Donkey jacket with its typical loose sides and workmans soft, peaked hat.

soft vintage workman's hat

The dustman's hat

The dustman's hat was a soft, flat, peaked hat, typical of the time, suitably dark in colour.

There is a well-known song:

My old man's a dustman
And he wear's a dustman's hat ...

But there was nothing any different about a dustman's hat from any other flat, peaked workman's hat.

Tips to dustmen

The dustbins tended to get a lot of bashing. How much would depend on how the dustmen were treated. It was common practice to tip them a few coppers as a Christmas Box to keep them happy with us.

It must have been embarrassing for them, because they had to knock for it, in that dustmen normally went about their collections without having to speak to householders. One year, a dustman knocked at my mother's front door with a pencil and notebook and told her, "You owe the dustmen a Christmas Box". She was furious because tips were supposed to be given willingly - but she didn't dare show it.

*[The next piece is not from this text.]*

apart", "eV": {"r²SCAN+rVV10": -3.54, "optB88-vdW": -3.02, "rev-vdW-DF2": -3.19, "RPBE": -1.78}, "agreement": "The slab's 3 methods with dispersion agree on the sign, and span 0.52 eV, or 15% of r²SCAN+rVV10's value. RPBE, without dispersion, has the same sign as r²SCAN+rVV10."}, {"quantity": "reaction energy with all the products on the surface, from the reactants apart", "eV": {"r²SCAN+rVV10": -4.71, "optB88-vdW": -4.14, "rev-vdW-DF2": -4.28, "RPBE": -2.85}, "agreement": "The slab's 3 methods with dispersion agree on the sign, and span 0.57 eV, or 12% of r²SCAN+rVV10's value. RPBE, without dispersion, has the same sign as r²SCAN+rVV10."}], "notes": ["In the potential, 1 of the 27 paths that were found reached the product with no saddle."], "states": [{"state": "the path's start", "is": "a minimum", "energy_eV": -4.65, "lengths_Å": {"C65–H71": 1.1, "H71–Mo52": 2.69, "C65–Mo64": 2.3}, "bonded_neighbours_Å": {"Mo52": "C65 2.16, 10 Mo at 2.69 to 3.15", "Mo64": "C66 2.29, C65 2.30, 10 Mo at 2.67 to 3.17", "C65": "H71 1.10, C66 1.42, Mo52 2.16, Mo64 2.30, Mo49 2.30", "H71": "C65 1.10"}, "bader_charges_e": {"Mo52": 0.29, "Mo64": 0.3, "C65": -0.68, "H71": 0.04, "sum over the atoms from the gas": -1.24}, "work_function_eV": 3.96, "dipole_e_Å": 0.55, "other_bonds_since_the_reactants": "Mo49–C65, Mo49–C66, Mo52–C65, Mo61–C66 and Mo64–C66 formed"}, {"state": "the saddle", "is": "a saddle", "energy_eV": -3.54, "lengths_Å": {"C65–H71": 1.4, "H71–Mo52": 1.98, "C65–Mo64": 2.21}, "imaginary_wavenumber_per_cm": 956, "bonded_neighbours_Å": {"Mo52": "H71 1.98, C65 2.06, 10 Mo at 2.63 to 3.23", "Mo64": "H71 2.06, C65 2.21, C66 2.32, 10 Mo at 2.67 to 3.18", "C65": "H71 1.40, C66 1.41, Mo52 2.06, Mo49 2.17, Mo64 2.21", "H71": "C65 1.40, Mo52 1.98, Mo64 2.06"}, "bader_charges_e": {"Mo52": 0.33, "Mo64": 0.32, "C65": -0.83, "H71": -0.11, "sum over the atoms from the gas": -1.43}, "work_function_eV": 4.1, "dipole_e_Å": 0.46, "other_bonds_since_the_reactants": "Mo49–C65, Mo49–C66, Mo61–C66 and Mo64–C66 formed"}, {"state": "the path's end", "is": "a minimum", "energy_eV": -4.71, "lengths_Å": {"C65–H71": 2.81, "H71–Mo52": 2.03, "C65–Mo64": 2.17}, "bonded_neighbours_Å": {"Mo52": "C65 2.02, H71 2.03, 10 Mo at 2.67 to 3.24", "Mo64": "C65 2.17, C66 2.32, 10 Mo at 2.65 to 3.16", "C65": "C66 1.40, Mo52 2.02, Mo49 2.15, Mo64 2.17", "H71": "Mo51 1.90, Mo52 2.03, Mo63 2.06"}, "bader_charges_e": {"Mo52": 0.52, "Mo64": 0.34, "C65": -0.88, "H71": -0.48, "sum over the atoms from the gas": -1.86}, "work_function_eV": 4.13, "dipole_e_Å": 0.44, "other_bonds_since_the_reactants": "Mo49–C65, Mo49–C66, Mo51–H71, Mo52–C65, Mo61–C66, Mo63–H71 and Mo64–C66 formed"}], "vibrations_at_its_top": {"method": "r²SCAN+rVV10, harmonic, with imaginary wavenumbers written as negative", "moving_atoms": "C6H10", "zero_point_energy_less_the_reactants_eV": -0.18, "wavenumbers_per_cm": [3094, 3084, 3042, 3024, 3020, 3012, 2992, 2944, 2702, 1487, 1484, 1468, 1449, 1413, 1396, 1358, 1332, 1313, 1279, 1259, 1233, 1223, 1217, 1112, 1097, 1062, 1011, 943, 907, 890, 829, 823, 753, 610, 526, 427, 414, 365, 305, 270, 246, 195, 121, 100, 83, 53, 24, -953]}, "positions_Å": {"the saddle": "Mo49 3.63 5.13 12.64; Mo52 4.65 2.52 12.69; Mo61 0.89 5.17 12.66; Mo64 1.77 2.55 12.59; C65 3.28 3.43 13.94; C66 2.12 4.20 14.18; C67 1.54 4.52 15.54; C68 1.01 3.29 16.30; C69 -0.33 2.78 15.81; C70 -0.85 1.59 16.60; H71 3.21 2.03 13.96; H72 0.73 5.26 15.44; H73 2.33 5.01 16.13; H74 1.76 2.49 16.25; H75 0.91 3.56 17.36; H76 -0.20 2.45 14.75; H77 -1.07 3.59 15.80; H78 -0.95 1.84 17.66; H79 -0.16 0.74 16.52; H80 -1.82 1.26 16.23", "the path's end": "Mo49 3.63 5.14 12.63; Mo51 5.47 -0.02 12.61; Mo52 4.61 2.53 12.74; Mo61 0.87 5.18 12.65; Mo63 2.71 0.01 12.59; Mo64 1.79 2.57 12.58; C65 3.26 3.46 13.91; C66 2.13 4.23 14.17; C67 1.54 4.56 15.53; C68 1.02 3.33 16.29; C69 -0.31 2.78 15.78; C70 -0.81 1.58 16.56; H71 4.21 0.82 13.76; H72 0.73 5.29 15.43; H73 2.32 5.06 16.11; H74 1.78 2.54 16.25; H75 0.89 3.60 17.34; H76 -0.15 2.46 14.72; H77 -1.06 3.58 15.76; H78 -0.94 1.83 17.61; H79 -0.10 0.75 16.49; H80 -1.77 1.23 16.17"}}], "rates": {"about": "Rates are by transition-state theory, from each named method's energies on r²SCAN+rVV10's structures, with a value for each temperature. The spread is the range of the methods' logarithms. rev-vdW-DF2 and optB88-vdW are close kin, so their agreement shows little. Gases are ideal, with their translation, rigid rotation, symmetry number and spin. Calculated vibrations are r²SCAN+rVV10's harmonic ones, of the whole molecule and of the surface's light atoms that it engages. A small imaginary one counts as real, and any under 50 cm⁻¹ is raised to that. Every site is taken to cover 0.2 nm², to match the calculated one, to ignore its neighbours and to trap each molecule that strikes it while it's empty. Desorption follows from that by detailed balance. “At once” marks a constant over kT/h, about 10¹³ s⁻¹, where this theory fails and no spread is given. A reaction's rate is how fast an unreacted site is converted for good, if that were its only reaction. A product can fall back until its by-product leaves, or until a further step uses it up, which is assumed to take a second. Only the time that a site spends unreacted is counted, so a rate can exceed that step's. An H atom that splits off an arriving molecule on a metal is assumed not to return. The rate includes the wait for a molecule, so it can't exceed the collisions, and methods that all reach that limit may still differ on the barrier. Tunnelling, other conformers and a weakly bound molecule's free gliding are left out, so the spread isn't the whole error. These are single steps on an ideal face, and not rates of growth.", "celsius": [150, 250, 350, 450], "gas_pressure_Pa": 10, "log10_collisions_with_a_site_per_second": [4.5, 4.4, 4.4, 4.3], "the_whole_molecule": {"vibrations": "calculated", "entropy_of_adsorption_J_per_mol_K_at_250_C_and_1_bar": -211, "desorption": {"log10_prefactor_per_second_at_250_C": 19.2, "arrhenius_activation_energy_eV_at_250_C": {"r²SCAN+rVV10": 4.64, "rev-vdW-DF2": 4.25, "optB88-vdW": 4.12}, "log10_rate_constant_per_second": {"r²SCAN+rVV10": [-36.0, -25.5, -18.3, -13.2], "rev-vdW-DF2": [-31.4, -21.7, -15.2, -10.5], "optB88-vdW": [-29.9, -20.5, -14.2, -9.6], "spread": [6.1, 5.0, 4.1, 3.6]}}, "log10_share_of_sites_taken_if_it_did_not_react": {"r²SCAN+rVV10": [0.0, 0.0, 0.0, 0.0], "rev-vdW-DF2": [0.0, 0.0, 0.0, 0.0], "optB88-vdW": [0.0, 0.0, 0.0, 0.0], "spread": [0.0, 0.0, 0.0, 0.0]}}, "reactions": [{"equation": "BuCCH → C₆H₉* + H*, by C–H scission", "note": "By r²SCAN+rVV10 at 250 °C its H could return within a second, so its rate holds only if that H is carried off.", "vibrations": "calculated", "over_its_transition_state_from_the_bound_molecule": {"log10_prefactor_per_second_at_250_C": 13.4, "arrhenius_activation_energy_eV_at_250_C": {"r²SCAN+rVV10": 0.99, "rev-vdW-DF2": 0.95, "optB88-vdW": 1.0}, "log10_rate_constant_per_second": {"r²SCAN+rVV10": [1.6, 3.9, 5.4, 6.5], "rev-vdW-DF2": [2.2, 4.3, 5.8, 6.9], "optB88-vdW": [1.6, 3.8, 5.4, 6.5], "spread": [0.6, 0.5, 0.4, 0.4]}}, "log10_reverse_rate_constant_per_second": {"r²SCAN+rVV10": [-0.4, 2.3, 4.0, 5.3], "rev-vdW-DF2": [0.7, 3.1, 4.7, 5.9], "optB88-vdW": [0.2, 2.7, 4.5, 5.7], "spread": [1.1, 0.8, 0.7, 0.6]}, "log10_chance_that_a_colliding_molecule_reacts_before_it_leaves": {"r²SCAN+rVV10": [0.0, 0.0, 0.0, 0.0], "rev-vdW-DF2": [0.0, 0.0, 0.0, 0.0], "optB88-vdW": [0.0, 0.0, 0.0, 0.0], "spread": [0.0, 0.0, 0.0, 0.0]}, "log10_rate_per_site_per_second": {"r²SCAN+rVV10": [1.6, 3.8, 4.3, 4.3], "rev-vdW-DF2": [2.2, 4.1, 4.4, 4.3], "optB88-vdW": [1.6, 3.7, 4.3, 4.3], "spread": [0.6, 0.4, 0.1, 0.0]}}]}, "run_times": ["placing of the adsorbate's starts, by geometry alone: 3 s on 4 vCPUs (AMD EPYC).", "relaxations with a learned potential, and not DFT, 2 runs (80 atoms): 1 to 34 s each on one shared H100.", "anneals by molecular dynamics, and relaxations with a learned potential, and not DFT, 2 runs (80 atoms): 23 to 27 s each on one shared H100.", "search for poses with the learned potential PET-MAD-S 1.6.0 and D3 (80 atoms): 719 s on 16 vCPUs (AMD EPYC).", "r²SCAN+rVV10 relaxation, with the learned potential PET-MAD choosing the steps, 8 runs (64 to 80 atoms): 118 to 324 s each on 16 vCPUs (AMD EPYC, Intel Xeon).", "r²SCAN+rVV10 single point, with a search for lower electronic states, 6 runs (64 to 80 atoms): 643 to 1,569 s each on 16 vCPUs (AMD EPYC, Intel Xeon).", "r²SCAN+rVV10 relaxation of a molecule in the DFT code, with the learned potential PET-MAD choosing the steps (16 atoms): 31 s on 8 vCPUs (AMD EPYC).", "r²SCAN+rVV10 single point of a molecule in the DFT code, with a search for lower electronic states (16 atoms): 55 s on 8 vCPUs (AMD EPYC).", "search for the step's paths with the learned potential PET-MAD and D3(BJ) (80 atoms): 715 s on 16 vCPUs (AMD EPYC).", "r²SCAN+rVV10 search for saddles and their ends in the DFT code, with the learned potential PET-MAD choosing the steps (80 atoms): 7,531 s on 32 vCPUs (Intel Xeon).", "rev-vdW-DF2 single point of a molecule in the DFT code, with a search for lower electronic states (16 atoms): 47 s on 8 vCPUs (Intel Xeon).", "optB88-vdW single point of a molecule in the DFT code, with a search for lower electronic states (16 atoms): 22 s on 8 vCPUs (AMD EPYC).", "RPBE single point of a molecule in the DFT code, with a search for lower electronic states (16 atoms): 26 s on 8 vCPUs (Intel Xeon).", "rev-vdW-DF2 single point, with a search for lower electronic states, 2 runs (64 to 80 atoms): 342 to 431 s each on 16 vCPUs (AMD EPYC, Intel Xeon).", "optB88-vdW single point, with a search for lower electronic states, 2 runs (64 to 80 atoms): 237 to 615 s each on 16 vCPUs (AMD EPYC).", "RPBE single point, with a search for lower electronic states, 2 runs (64 to 80 atoms): 231 to 284 s each on 16 vCPUs (AMD EPYC).", "rev-vdW-DF2 single points on 3 structures in the DFT code, with a search for lower electronic states (80 atoms): 2,207 s on 16 vCPUs (AMD EPYC).", "optB88-vdW single points on 3 structures in the DFT code, with a search for lower electronic states (80 atoms): 1,392 s on 16 vCPUs (Intel Xeon).", "RPBE single points on 3 structures in the DFT code, with a search for lower electronic states (80 atoms): 1,577 s on 16 vCPUs (Intel Xeon).", "r²SCAN+rVV10 force constants by finite differences in the DFT code, 12 runs (80 atoms): 886 to 4,503 s each on 16 vCPUs (AMD EPYC, Intel Xeon).", "r²SCAN+rVV10 force constants by finite differences in the DFT code (16 atoms): 1,044 s on 8 vCPUs (Intel Xeon)."]}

'A few coppers' - a typical Christmas Box in the early 1900s in recognition for good service during the year. This sample is an Edwardian penny, a Victorian penny, a Victorian halfpenny and a Victorian farthing.

'A few coppers' - a typical Christmas Box for dustmen in the early 1900s in recognition for good service during the year. The picture shows an Edwardian penny, a Victorian penny, a Victorian halfpenny and a Victorian farthing.

What happened to the rubbish after collection?

The waste collected by the dustman was taken to some central depot from where it went into landfill.


The idea of council-backed recycling was never considered, although recycling did happen all the time by householders, although it was never thought of by that name.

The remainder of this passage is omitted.